The ALU circuit takes in two source registers and an opcode, and it returns a destination value and a set of condition flags. The ALU opcodes correspond to the low three bits of the 4-bit opcode for instructions 1000 through 1111.
The condition register should be set by the ALU only for instructions at or above 1000: arithmetic, logical, and move instructions.
The CPU defined above requires nine states: Start, Fetch, Execute-Setup, Execute-ALU, Execute-MemoryWait, Execute-Write, Execute-ReturnPause1, Execute-ReturnPause2, and Halt.
The Fetch state is a single clock cycle. The execute cycle can take anywhere from three to six clock cycles, depending on the instruction. The Execute-Setup, Execute-ALU, and Execute-Write, are necessary for all instructions. The Execute-MemoryWait state is optional for all instructions except LOAD, POP, and RETURN. The RETURN instruction requires the Execute-ReturnPause1 and Execute-ReturnPause2 after the Execute-Write state in order to load the instruction at the return address into the IR.
- Start: The computer should go to this state upon reset and wait for at least three clock cycles for the memory to complete its startup. Then it should move to the Fetch state.
- Fetch: The circuit should grab the current instruction from the ROM, increment the PC, and move to the Execute-Setup state.
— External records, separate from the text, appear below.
DFT results

formula; symmetry; method; result; expt.
SrCu4AsP2; P4/mmm; DFT-r2SCAN; "interband ε2 at 3 eV 14; interband ε2 at 5 eV 8.7"; -
Ca2Pd3In; R-3m; DFT-r2SCAN; worst-axis ρ0λ 19.2 ×10⁻¹⁶ Ω m²; -
Fr2HF; I4_1/amd; r2SCAN+rVV10; "E_hull 3 meV atom⁻¹; crystallographic density Dx 6.43 g cm⁻³; DFT+SOC formation energy -1.529 eV atom⁻¹"; -
paralstonite Ba0.5Ca0.5CO3; -; r2SCAN shifted to the HSE06 gap; "ordinary refractive index at 589 nm 1.72; refractive index nc at 589 nm 1.55"; refractive index = 1.672 (paralstonite, at 589 nm, in the basal plane), refractive index = 1.527 (paralstonite, at 589 nm, along c)
In2S5; C2/c; r2SCAN+rVV10; "average net Bader charge per In atom 1.33 e; average net Bader charge per S atom -0.53 e"; -
LaPd2In2; I4/mmm; DFT-r2SCAN; "mean atoms-in-molecules (AIM) basin volume for La 23.7 Å³; mean atoms-in-molecules (AIM) basin volume for Pd 23.9 Å³; mean atoms-in-molecules (AIM) basin volume for In 21.1 Å³"; -
tetragonal chalcocite (cuprous sulfide); -; DFT-r2SCAN; electron band mass 0.29 mₑ; -
Sr2InGaN; P2_1/m; r2SCAN+rVV10; "interband ε2 at 0.5 eV 9.7; interband ε2 at 0.75 eV 7.7; interband ε2 at 1 eV 6.8; interband ε2 at 1.25 eV 7.2; interband ε2 at 1.5 eV 7.9; interband ε2 at 2 eV 8.2"; -
calcium chromate (CaCrO4); Cmcm; DFT-r2SCAN; calculated VBM–CBM gap 3.04 eV; -
YCdCr2O8; I-4m2; r2SCAN+U; "O 2p PDOS per atom integrated over occupied states 4.8; normalized first moment of the occupied O 2p projected density of states about EF -4.34 eV"; -
TaNb2B6; P6/mmm; DFT-r2SCAN; V/N 9.2 Å³ per atom; -
Ti2TaNb8; C2/m; DFT-r2SCAN; "elastic constant C44 33.6 GPa; elastic constant C55 39.7 GPa; elastic constant C66 41.4 GPa; elastic constant C15 4.9 GPa; elastic constant C25 -6.0 GPa; elastic constant C35 3.0 GPa"; -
HfZr2GeO8 (space group P-4m2) / DFT-PBE / lattice constant a: 3.549 Å / lattice constant c: 10.73 Å / density: 6.903 g/cm³ / mean distance to the nearest neighbour: 2.018 Å / shortest distance from O to its first shell of neighbours: 1.979 Å / longest distance from O to its first shell of neighbours: 2.039 Å
cotunnite (PbCl2) (space group Pnma) / DFT-r2SCAN / lattice constant a: 7.659 Å / lattice constant b: 4.549 Å / lattice constant c: 9.163 Å / density: 5.786 g/cm³ / mean distance to the nearest neighbour: 2.857 Å / shortest distance from Pb to its first shell of neighbours: 2.835 Å [lab value: a = 7.605 Å (compiled crystal data, on the paper's own axes), density = 5.85 g/cm³ (293 K)]
K2OsCl5Br (space group I4mm) / DFT-PBE / lattice constant a: 7.103 Å / lattice constant c: 10.16 Å / density: 3.405 g/cm³ / mean distance to the nearest neighbour: 2.634 Å / shortest distance from Cl to its first shell of neighbours: 2.348 Å / longest distance from Cl to its first shell of neighbours: 2.362 Å
PZT 50/50 (space group Pmm2), +3.6% biaxial strain in the (001) plane / DFT-PBE / lattice constant a: 4.170 Å / lattice constant b: 8.257 Å / lattice constant c: 4.213 Å / density: 7.434 g/cm³ / mean distance to the nearest neighbour: 2.062 Å / shortest distance from Pb to its first shell of neighbours: 2.481 Å
InGa3Te4 (space group P3m1), +0.75% uniaxial strain along [1-100] / rVV10 / lattice constant a: 4.260 Å / lattice constant c: 16.87 Å / density: 5.249 g/cm³ / mean distance to the nearest neighbour: 2.674 Å / shortest distance from In to its first shell of neighbours: 2.659 Å / longest distance from In to its first shell of neighbours: 2.867 Å
WMoTe4 (space group P-6m2) / rVV10 / lattice constant a: 3.598 Å / lattice constant c: 14.24 Å / density: 8.220 g/cm³ / mean distance to the nearest neighbour: 2.767 Å / shortest distance from W to its first shell of neighbours: 2.769 Å / longest distance from W to its first shell of neighbours: 2.769 Å
rock-salt scandium bismuthide (space group Fm-3m) / DFT-PBE / lattice constant a: 6.027 Å / density: 7.704 g/cm³ / mean distance to the nearest neighbour: 3.014 Å [lab value: a = 5.954 Å (NaCl type, X-ray diffraction)]
WHfS2Te2 (space group P-6m2), +1% biaxial strain in the (0001) plane / rev-vdW-DF2 / lattice constant a: 3.558 Å / lattice constant c: 12.99 Å / density: 7.946 g/cm³ / mean distance to the nearest neighbour: 2.659 Å / shortest distance from Hf to its first shell of neighbours: 2.576 Å / longest distance from Hf to its first shell of neighbours: 2.576 Å
BaTiNi2Sb2 (space group R3m), +1% uniaxial strain along [0001] / DFT-PBEsol / lattice constant a: 4.249 Å / lattice constant c: 25.40 Å / density: 6.851 g/cm³ / mean distance to the nearest neighbour: 2.557 Å / shortest distance from Ni to its first shell of neighbours: 2.265 Å / longest distance from Ni to its first shell of neighbours: 2.604 Å
AgCrSeTe (space group R3m), +3% biaxial strain in the (0001) plane / DFT-PBEsol / lattice constant a: 3.934 Å / lattice constant c: 20.80 Å / density: 6.547 g/cm³ / mean distance to the nearest neighbour: 2.638 Å / shortest distance from Ag to its first shell of neighbours: 2.655 Å / longest distance from Ag to its first shell of neighbours: 2.855 Å
cadmium telluride / DFT-PBEsol / lattice constant a: 6.502 Å / density: 5.800 g/cm³ / mean distance to the nearest neighbour: 2.815 Å [lab value: a = 6.482 Å, density = 5.85 g/cm³ (polycrystal, hot-pressed)]
GdCo2SiC (space group Cmcm) / PBE+U / lattice constant a: 3.765 Å / lattice constant b: 10.50 Å / lattice constant c: 6.743 Å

Crystal  Space group  Method  Remark  Result  experiment
ZrTiIr  Imma, orthorhombic  DFT-r2SCAN  -  intrinsic resistivity at 300 K 36 uOhm cm  -
CsNa2H2F  Immm, orthorhombic  AFQMC  -  crystal binding energy relative to isolated atoms 2.601 eV per atom  -
VMnAs  P4/nmm, tetragonal  DFT-r2SCAN  -  length of lattice vector a 3.697 Å; unit-cell parameter c 6.537 Å; crystallographic density Dx 6.721 g/cm³; ⟨dNN⟩ 2.558 Å  a = 3.722, c = 6.483 Å (diffraction)
Na2ZrAs2  P-3m1  PET-OMat-S (machine-learned potential)  -  B0 31 GPa  -
NbRhGe  F-43m, cubic  WC  -  hole effective mass (harmonic mean over directions) 0.401 m0  -
CsNiH  Cmcm  DFT-HSE06  without LO-TO splitting  maximum zone-center phonon frequency (no LO-TO splitting) 1539 cm-1  -
Ba4Pd4Te3Se  Imm2  DFT-PBEsol  -  atomic volume 27 Å^3/atom  -
tetragonal germanium monophosphide  I4mm, tetragonal  DFT (LDA)  -  atomic volume 17 Å^3/atom  GeP (C2/m): volume 20.75 Å³/atom (90 K, diffraction)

Calculated properties

Within DFT (r2SCAN), a thin film exposing the (001) face of Ca4Sn2N (ca. 7 Å thick, in the ordered crystal's own setting, outermost Ca sites occupied by Cd) is found to have an E_vac − E_F of 4.44 eV.
Within BLYP, trigonal Ba6NiCu in P-31c (remark: doubtful: it includes the strain energy of another functional's geometry) is found to have a heat of formation of -0.01 eV atom⁻¹.
The (010) surface plane of monoclinic MgZn3S4 in Cm (t_film = 9.6 Å) was studied in DFT (r2SCAN), where its electron affinity χ equals 3.13 eV.
A Cd-for-Li substitution (Cd_{Li}) (6-fold site) in monoclinic Li2CrCl4 in C2/c (1 in every 8 substituted) was studied in hybrid DFT (HSE06) (remark: not the ground state), where its computed largest spacing between adjacent energy levels near the Fermi level equals 1.917 eV, its computed ε(lowest unoccupied) − ε(highest occupied) equals 0.000 eV, its total spin moment m_s of the cell equals 17 Bohr magnetons and its maximum atom-resolved spin moment equals 3.754 Bohr magnetons.
Neutral interstitial C (C_{i}) in tetragonal Ba2Au3Zn4Sn in P-4m2 (30-atom supercell) was studied in r²SCAN+SOC, where its DOS within ~0.4 eV of E_F equals 0.403 states/eV per atom.
Within MACE-MPA-0 (machine-learned potential), Co2PdNi in P3m1 is found to have a Voigt–Reuss–Hill shear modulus of 71.95 GPa, a Young's modulus (Voigt–Reuss–Hill average) of 191.4 GPa, a C11 of 310.4 GPa, a C12 of 156.2 GPa, a C13 of 111.0 GPa and a C33 of 313.1 GPa.
A neutral Se vacancy (site 6 of 6) in Sn3GeS2Se6 in P3m1 (36-atom cell) was studied in B3LYP, where its computed largest spacing between adjacent energy levels near the Fermi level equals 1.526 eV and its computed ε(lowest unoccupied) − ε(highest occupied) equals 1.526 eV.
Within r²SCAN+rVV10, a neutral O vacancy (V_{O}) in orthorhombic LiMnO2 in Fddd (32-atom supercell) is found to have a total spin moment m_s of the cell of 0.000 Bohr magnetons and a maximum atom-resolved spin moment of 3.797 Bohr magnetons.
Sc5Ga2N7 in C2/m was studied in MACE-MPA-0 (machine-learned potential), where its compression modulus equals 194 GPa.
The (11-20) surface of CsCrVCl6 in P312 (9.3 Å film) was studied in DFT (r2SCAN), where its mean NN distance equals 2.460 Å, its distance between the top and bottom atomic planes of the slab equals 8.899 Å and its minimum atomic pair distance r_min equals 2.262 Å.
Within PET-OMat-S (machine-learned potential), a Li-for-Zn substitution (Li_{Zn}) in tetragonal Ag2Zn2Sn in P4/mbm (1 in every 12 substituted) is found to have a ΔE_sub of -0.59 eV.
ZnCdHg2S3Se in Pm was studied in mBEEF, where its heat of formation equals -0.47 eV atom⁻¹.
Within MGGAC, a neutral Rh interstitial in LiRhSe2 in P-3m1 (36-atom cell) (remark: doubtful) is found to have an extinction coefficient κ (λ = 193 nm) of 1.275.
Within DFT (PBEsol), a neutral N vacancy (site 7 of 8) in In3GaAl4N8 in P3m1 (48-atom cell, from the pure elements) is found to have an E_f of 1.56 eV.
A P-for-S substitution (P_{S}) (site 2 of 2) in monoclinic Sc6Se2S3 in C2/m (1 in every 9 substituted) was studied in hybrid DFT (HSE06), where its ΔE_sub equals 0.29 eV.
Within DFT (r2SCAN), a neutral In vacancy (V_{In}) (site 1 of 2) in orthorhombic In4GaB2As7 in Imm2 (28-atom supercell) is found to have a mean outward relaxation of the nearest neighbours around the defect of -0.256 Å and a greatest distance moved by any host atom of 0.454 Å.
Simulation summary

| Crystal | Symmetry | System | expt. | Theory | Computed electronic band gap [eV] |
|---|---|---|---|---|---|
| WTe2 | P-6m2 | - | WTe2 (1T', 6-layer polytype): band gap = 0.06 eV (quantum spin Hall monolayer on bilayer graphene/6H-SiC, ARPES) | rVV10 | 0.9 |
| Ga4AlInN4SbP | Cm | - | - | r2SCAN+SOC | 0.0 |
| RbNaBr2 | P4/nmm | - | - | HSE06 | 4.7 |
| CaBaSi4 | #119 | - | - | HSE06 | 0.0 |
| Nb2Pb2O7 | #12 | - | - | DD-r2SCANH+SOC | 4.2 |
| TiHfAsP | #186 | - | - | LDA (VWN) | 0.0 |
| Ga6P2As3Sb | P3m1 | on the lattice of Al6P2As3Sb | - | PBEsol | 0.0 |
| In4GaN5 | #44 | - | Ga0.2In0.8N (alloy, P63mc): band gap = 0.98 eV (film, 10 K, photoluminescence) | M06-SX | 1.0 |
| MnAuCaSi2 | #119 | - | - | HSE03 | 0.0 |
| SnVZr | #139 | - | - | r²SCAN | 0.0 |
| GeSiO4 | Cmmm | -2% biaxial strain in the (001) plane | - | GLLB-SC | 5.9 |
| Ru2Ge3 | P-4c2 | at 6 GPa | Ru2Ge3 (tetragonal (high-temperature), P-4c2) at ambient pressure: band gap = 0.34 eV (high-temperature phase, from resistivity, resistivity vs temperature) | OFR2 | 0.4 |
| 3R-MoSSe | - | +1.5% biaxial strain in the (0001) plane, other dimensions held | MoSSe (P3m1): optical gap = 1.78 eV (film, 1 layer, 0 K, photoluminescence of the neutral exciton) | HSE06+D3(BJ) | 1.1 |
| AuScMg2 | #216 | - | - | HSE06 | 0.0 |
| AlInN2 | #122 | -1% uniaxial strain along [001] | Al0.5In0.5N (alloy, wurtzite, P63mc): optical gap = 2.56 eV (film, sputtered on sapphire, degenerate n-type 10^20-10^21 cm-3, Burstein-Moss shifted) | AM05 | 1.4 |
| barium triselenide | #63 | - | BaSe3 (P-421m): band gap = 1.6 eV (powder, optical absorption edge) | PBE0 | 1.8 |
| Cu6LiGe | #187 | on the lattice of PdCu6Ge | - | HISS | 0.0 |
| Y2TeSe | R3m | +1.5% uniaxial strain along [11-20] | - | LDA | 0.0 |
| RuV2Ti | #71 | - | - | AM05 | 0.0 |
| Rb2ClBr | P4/mmm | on the lattice of Cs2ClBr | - | PBEsol | 4.1 |
| Ga3Au2Y | #191 | - | - | optB88-vdW | 0.0 |
| barium hexafluorozirconate | #225 | - | - | HSE06 | 9.2 |
| GaInTi6 | #187 | - | - | SCAN+rVV10 | 0.0 |
| SnCu2Na2Te4 | #12 | - | - | r²SCAN | 0.0 |
| Al5Ti | #167 | - | - | HSE06 | 0.0 |
| 1T-platinum disulfide | - | -1.5% biaxial strain in the (10-10) plane | unstrained PtS2 (P-3m1): band gap = 0.95 eV (layer-type structure) | r²SCAN | 0.8 |
| Sr5BaSi2O10 | #42 | - | - | PBEsol | 3.6 |
| cubic sodium sulfide | - | - | - | GW (G₀W₀@r2SCAN) | 4.5 |
| CdCu2SiS2Te2 | #5 | -1% uniaxial strain along [001] | - | DD-r2SCANH | 1.8 |
| Mn2OSe | #122 | on the lattice of Cd2OSe | - | PBEsol+DMFT | 1.8 |
| chalcopyrite silver gallium telluride | - | - | band gap = 1.15 eV | HSE06 | 1.2 |
| ZrSiC2 | #186 | -2.25% biaxial strain in the (0001) plane | - | TPSS | 0.7 |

{"formula": "GaGe2Sb", "sg": "#122", "case": "at a pressure of 3 GPa", "xc": "PBEsol+D3(BJ)", "average DOS within approximately ±0.2 eV of the Fermi level [states/eV per atom]": 0.028}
In experiments on PbS (Fm-3m), the volume is 26.06 Å³/atom (250 K, diffraction). AM05 predicts that galena (PbS) (Fm-3m) has a volume per atom of 26.4 A^3/atom.

GGA-PBE gives ordered W$_{0.875}$Mo$_{0.125}$ (P$\bar{4}$m2) (uniaxial strain ∥ [001]: -1.6%) a volume per atom of 16.2 A^3/atom.

GGA-PBEsol predicts that half-Heusler PtSbSc has a volume per atom of 20.9 A^3/atom.

PBE+D3(BJ) gives W3MoS2Se6 (Pm) (+1.5% uniaxial strain along [010]) a volume per atom of 19.4 A^3/atom.

GGA-PBE gives AuCuNiSn (Pmn21) (+0.5% uniaxial strain along [001]) a volume per atom of 15.6 A^3/atom.

Experiment gives GeO2 (P42/mnm) a volume of 9.23 Å³/atom (diffraction). PET-OMat-S (machine-learned potential) predicts that β-quartz GeO$_2$ has a volume per atom of 16.8 A^3/atom.

PET-MAD-S 1.6 (machine-learned potential) predicts that cubic AgCl$_6$Rb$_2$Sb ((111)-plane biaxial strain: -1.2%) has a volume per atom of 29.7 A^3/atom.

GGA-PBE predicts that O$_8$Si$_3$Zr (P3) (remark: doubtful) has a volume per atom of 18.9 A^3/atom.

GGA-PBEsol predicts that cobalt palladium nickel germanide (CoPd$_2$NiGe$_4$) (Pm) has a volume per atom of 14.4 A^3/atom.

r²SCAN gives CHf$_2$N (P4/mmm) a volume per atom of 11.9 A^3/atom.

Measurements on In2O3 (R-3c) find a volume of 12.61 Å³/atom (diffraction). RPBE+D3 gives corundum-type In2O3 (R-3c) a volume per atom of 13.4 A^3/atom.

MS2 gives AlCuFN (P3m1) a volume per atom of 11.8 A^3/atom.

SevenNet-0 (machine-learned potential) gives intermetallic Cu$_3$Al (Pmmm) a volume per atom of 12.5 A^3/atom.

GGA-PBE gives tin hafnium oxide (SnHf$_3$O$_8$) (Cmmm) a volume per atom of 12.7 A^3/atom.

Experimentally, F2Ni (P42/mnm) has a volume of 11.11 Å³/atom (diffraction). GGA-PBEsol gives rutile F$_2$Ni a volume per atom of 10.9 A^3/atom.

PET-OMat-S (machine-learned potential) predicts that cadmium lead telluride (Cd$_3$PbTe$_4$) (Amm2) has a volume per atom of 39.4 A^3/atom.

Execute-Setup: The purpose of the setup phase is to take one of
- If the instruction is a load, store, push, pop, call, or return then set up the MBR and MAR and take whatever action is necessary with the stack pointer.
- If the instruction is an ALU operation or a move, then assign srcA and srcB according to the instruction.
- If the instruction is a branch, then assign the PC.
- If the instruction is an exit instruction, then the next state should be a halt state, otherwise the next state should be Execute-ALU.
Execute-ALU: The purpose of this state is to let the ALU circuit
process the inputs.
- If the instruction requires a write to the RAM, then the write enable line should be set high.
- If the instruction is not reading from memory (LOAD, POP, or RETURN), then go to the Execute-Write state. If the instruction is reading from memory, go to the ExecuteMemoryWait state.
- Execute-MemWait: The instructions that are reading from memory, LOAD, POP, RETURN, need an extra state for the memory data to become available. The next state is Execute-Write.
Execute-Write: The purpose of the write phase is to take the
information from the dest bus, the input port, or the memory
buffer register and and write it to the correct location.
- If the instruction writes to the output port, that should occur here.
- The call and return functions will need to complete their actions.
- RETURN will write the return address to the PC and then move to the Pause-1 state.
- All instructions other than return can go back to the Fetch state.
- Execute-ReturnPause1: Used only for the RETURN instruction, this waits for the return address to propogate through the ROM. Move to the Execute-ReturnPause2 state.
- Execute-ReturnPause2: Used only for the RETURN instruction, this waits for the return address to propagate through the ROM. Move to the Fetch state.